The Haunting (Robert Wise / U.S., 1963):

The neurotic’s crypt, "so ugly yet so comfortable." "Born bad," Hill House claims two wives, a caretaker and a little girl grown decrepit as its victims; "the dead are not quiet" there, making it the perfect place for a quartet of scientists, doubting Thomases, and nervous Nellies. Richard Johnson is the supernatural anthropologist, his control group includes a chic psychic (Claire Bloom), the manor’s smartass heir (Russ Tamblyn) and a poltergeist-struck wallflower (Julie Harris). The grounds are redolent of circular mirrors, pillars, effigies, zigzagging wallpaper and heavy portals -- Robert Wise’s architectural reference might be Welles’s Xanadu, or the British mausoleums of Losey.
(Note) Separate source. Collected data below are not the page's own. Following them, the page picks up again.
Computed values

We ran PBEsol on the neutral rubidium vacancy in Bi$_2$Mg$_2$RbCs [P4mm] (24-atom cell, from the pure elements) and found that its defect formation enthalpy ΔH$_f$ is 1.6 eV.
When the neutral silver vacancy (next to 4 Ag, 5 Hf and 1 Pd) in Ag$_3$PdHf$_2$ [P4mm] (24-atom cell, from the pure elements) is calculated with r2SCAN, the defect formation enthalpy ΔH$_f$ is 1.4 eV.
We ran PBEsol on the neutral selenium vacancy (site 2 of 2) in Cu$_4$La$_4$O$_4$SSe$_3$ [P4mm] (32-atom cell, from the pure elements) and found that its defect formation enthalpy ΔH$_f$ is 2.7 eV.
We ran vdW-DF2 on the neutral calcium vacancy in Au$_3$YCa$_2$ [Cmmm] (24-atom cell, from the pure elements) (remark: doubtful: it includes the strain energy of another functional's geometry) and found that its defect formation enthalpy ΔH$_f$ is 1.6 eV.
When the neutral hafnium vacancy in Ir$_9$Hf$_2$Sc [P4/mmm] (24-atom cell, from the pure elements) is calculated with rMS-RPBEl (remark: doubtful: it includes the strain energy of another functional's geometry), the defect formation enthalpy ΔH$_f$ is 6.4 eV.
When the neutral hafnium vacancy (site 4 of 4) in TiHf$_7$C$_8$ [P4/mmm] (32-atom cell, from the pure elements) is calculated with HSE06 (remark: doubtful: it includes the strain energy of another functional's geometry), the defect formation enthalpy ΔH$_f$ is 10.5 eV.
When a neutral P vacancy (next to 2 Al and 2 In) in InAl7P3As5 [Cm] (48-atom cell, from the pure elements) is calculated with HSE06 (remark: doubtful: it includes the strain energy of another functional's geometry), the defect formation enthalpy ΔH$_f$ is 3.6 eV.
We ran vdW-DF2 on the neutral fluorine vacancy (site 5 of 6) in SnVBaF$_6$ [P1] (27-atom cell, from the pure elements) (remark: doubtful: it includes the strain energy of another functional's geometry) and found that its defect formation enthalpy ΔH$_f$ is 4.9 eV.
When a neutral Hf vacancy (site 2 of 2) in Hf2CSn [R3m] (28-atom cell, from the pure elements) is calculated with PBEsol, the defect formation enthalpy ΔH$_f$ is 4.3 eV.
When the neutral platinum vacancy (8-fold site) in Pt$_3$Mg$_5$ [P$\bar{1}$] (32-atom cell, Pt-rich) is calculated with PET-OMat-S (machine-learned potential), the defect formation enthalpy ΔH$_f$ is 1.9 eV.
When a neutral palladium-on-rhodium antisite defect in PdRh$_2$MgB [P4/mmm] (30-atom cell, from the pure elements) is calculated with r2SCAN, the defect formation enthalpy ΔH$_f$ is -0.4 eV.
We ran HSE06 on the neutral sulfur self-interstitial in Pb$_3$La$_5$S [P6$_3$/mcm] (36-atom cell, from the pure elements) (remark: doubtful: it includes the strain energy of another functional's geometry) and found that its defect formation enthalpy ΔH$_f$ is -2.0 eV.
We ran LAK on the neutral platinum self-interstitial in Al$_2$PtHf$_2$ [P4/mbm] (40-atom cell, from the pure elements) (remark: doubtful: it includes the strain energy of another functional's geometry) and found that its defect formation enthalpy ΔH$_f$ is -0.9 eV.
We ran PBEsol on the neutral silver self-interstitial in Cu$_3$Ag$_4$ [R3m] (28-atom cell, Ag-rich) and found that its defect formation enthalpy ΔH$_f$ is 2.1 eV.
When a neutral arsenic-on-indium antisite defect (next to 3 As and 1 P) in In$_3$P$_2$As [P6$_3$mc] (36-atom cell, from the pure elements) is calculated with PBEsol, the defect formation enthalpy ΔH$_f$ is 1.6 eV.
When the neutral molybdenum vacancy in MoTiBa$_2$O$_6$ [Fm$\bar{3}$m] (40-atom cell, from the pure elements) is calculated with vdW-DF3-opt2 (remark: doubtful), the defect formation enthalpy ΔH$_f$ is 3.6 eV.
When the neutral aluminum vacancy in Al$_2$CuY [C2/m] (36-atom cell, from the pure elements) is calculated with PBEsol, the defect formation enthalpy ΔH$_f$ is 2.1 eV.
When a neutral aluminum-on-arsenic antisite defect (site 1 of 5) in Al$_2$GaIn$_2$As$_5$ [Imm2] (30-atom cell, from the pure elements) is calculated with PBEsol (remark: doubtful), the defect formation enthalpy ΔH$_f$ is 3.0 eV.
When a neutral In-on-P antisite (next to 1 Ga and 3 In) in In2Ga2P3Sb [P1] (32-atom cell, from the pure elements) is calculated with PBEsol (remark: doubtful: it includes the strain energy of another functional's geometry), the defect formation enthalpy ΔH$_f$ is 2.1 eV.
When a neutral rhenium-on-niobium antisite defect (site 2 of 2) in ReWNb$_2$Se$_8$ [Pmm2] (24-atom cell, from the pure elements) is calculated with HSE06 (remark: doubtful: it includes the strain energy of another functional's geometry), the defect formation enthalpy ΔH$_f$ is 1.0 eV.
When the neutral nickel vacancy in NiPd$_3$Si$_4$ [Pm] (32-atom cell, from the pure elements) is calculated with HSE06 (remark: doubtful: it includes the strain energy of another functional's geometry), the defect formation enthalpy ΔH$_f$ is 2.0 eV.
When the neutral oxygen vacancy (3-fold site) in Bi$_2$AgPtO$_6$ [R3] (30-atom cell, from the pure elements) is calculated with r2SCAN (remark: doubtful: it includes the strain energy of another functional's geometry), the defect formation enthalpy ΔH$_f$ is 1.6 eV.
When a neutral Zn-on-Cu antisite in CaCu2Zn3 [P6/mmm] (36-atom cell, from the pure elements) is calculated with r2SCAN, the defect formation enthalpy ΔH$_f$ is -0.1 eV.
When the neutral antimony vacancy (5-fold site) in AgPd$_4$La$_2$Sb$_3$ [P$\bar{4}$m2] (30-atom cell, from the pure elements) is calculated with HSE06 (remark: doubtful: it includes the strain energy of another functional's geometry), the defect formation enthalpy ΔH$_f$ is 2.6 eV.
When the neutral yttrium vacancy in Pt$_5$YAs [P4/mmm] (28-atom cell, from the pure elements) is calculated with r2SCAN, the defect formation enthalpy ΔH$_f$ is 5.5 eV.
When the neutral iridium vacancy in IrLaCa [Pnma] (24-atom cell, from the pure elements) is calculated with HSE06 (remark: doubtful: it includes the strain energy of another functional's geometry), the defect formation enthalpy ΔH$_f$ is 1.8 eV.
We ran SevenNet-l3i5 (machine-learned potential) on neutral carbon at an interstitial site in Ni$_7$B$_3$ [P6$_3$mc] (40-atom cell, Ni-rich) and found that its defect formation enthalpy ΔH$_f$ is 2.2 eV.
When a neutral palladium-on-zirconium antisite defect in PdZrSi [Pnma] (24-atom cell, from the pure elements) is calculated with r2SCAN, the defect formation enthalpy ΔH$_f$ is 2.3 eV.
We ran PBEsol on a neutral S vacancy (site 3 of 3) in Ni2GaS3 [Cc] (36-atom cell, from the pure elements) and found that its defect formation enthalpy ΔH$_f$ is 2.6 eV.
When a neutral zinc-on-cadmium antisite defect (site 3 of 3) in ZnCd$_3$SSe$_3$ [Pm] (32-atom cell, from the pure elements) is calculated with HSE06, the defect formation enthalpy ΔH$_f$ is -0.1 eV.
When the neutral magnesium vacancy (next to 10 Mg, 1 Si and 1 Zn) in ZnMg$_{14}$Si [P$\bar{6}$m2] (32-atom cell, from the pure elements) is calculated with PET-OMat-S (machine-learned potential), the defect formation enthalpy ΔH$_f$ is 0.7 eV.
When the neutral tellurium vacancy (site 3 of 3) in AuPd$_3$Te$_8$ [C2/m] (36-atom cell, from the pure elements) is calculated with PBEsol, the defect formation enthalpy ΔH$_f$ is 1.5 eV.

Cosmopolitan crypto-lezzie that she is, Bloom approves: "Nothing cozier than an old gargoyle, except maybe a whipping post or two." Frigid winds and a rubbery door heaving and pulsating are some of the frissons in an expert assembly that doesn’t neglect the unworldly rattling that turns out to be the tinkling of ice cubes in the wise guy’s drink. "There isn’t a square corner in the place," Johnson marvels of Hill House, and Wise, taking a head-clearing break between West Side Story and The Sound of Music, scrambles to do the same with his direction. The camera tumbles from one floor to another, corkscrews down a spiral staircase, and bungee-jumps from towers onto the characters. The results try to reconcile the fastidiousness of Clayton’s The Innocents with the cheekiness of Castle’s House on Haunted Hill, though the horror remains admirably attuned to the sense of solitude in a premature spinster. As Harris agonizes through feelings of abandonment and a shy crush, the creaking, moaning, swelling walls around her alternately suggest a behemoth slowly digesting a captured critter and a welcoming mother pressing a lost child to her bosom. In any case, "next vacation I must really go somewhere else." Nelson Gidding adapted Shirley Jackson’s novel. Cinematography by Davis Boulton. With Fay Compton, Louis Maxwell, Rosalie Crutchley, and Valentine Dyall. In black and white.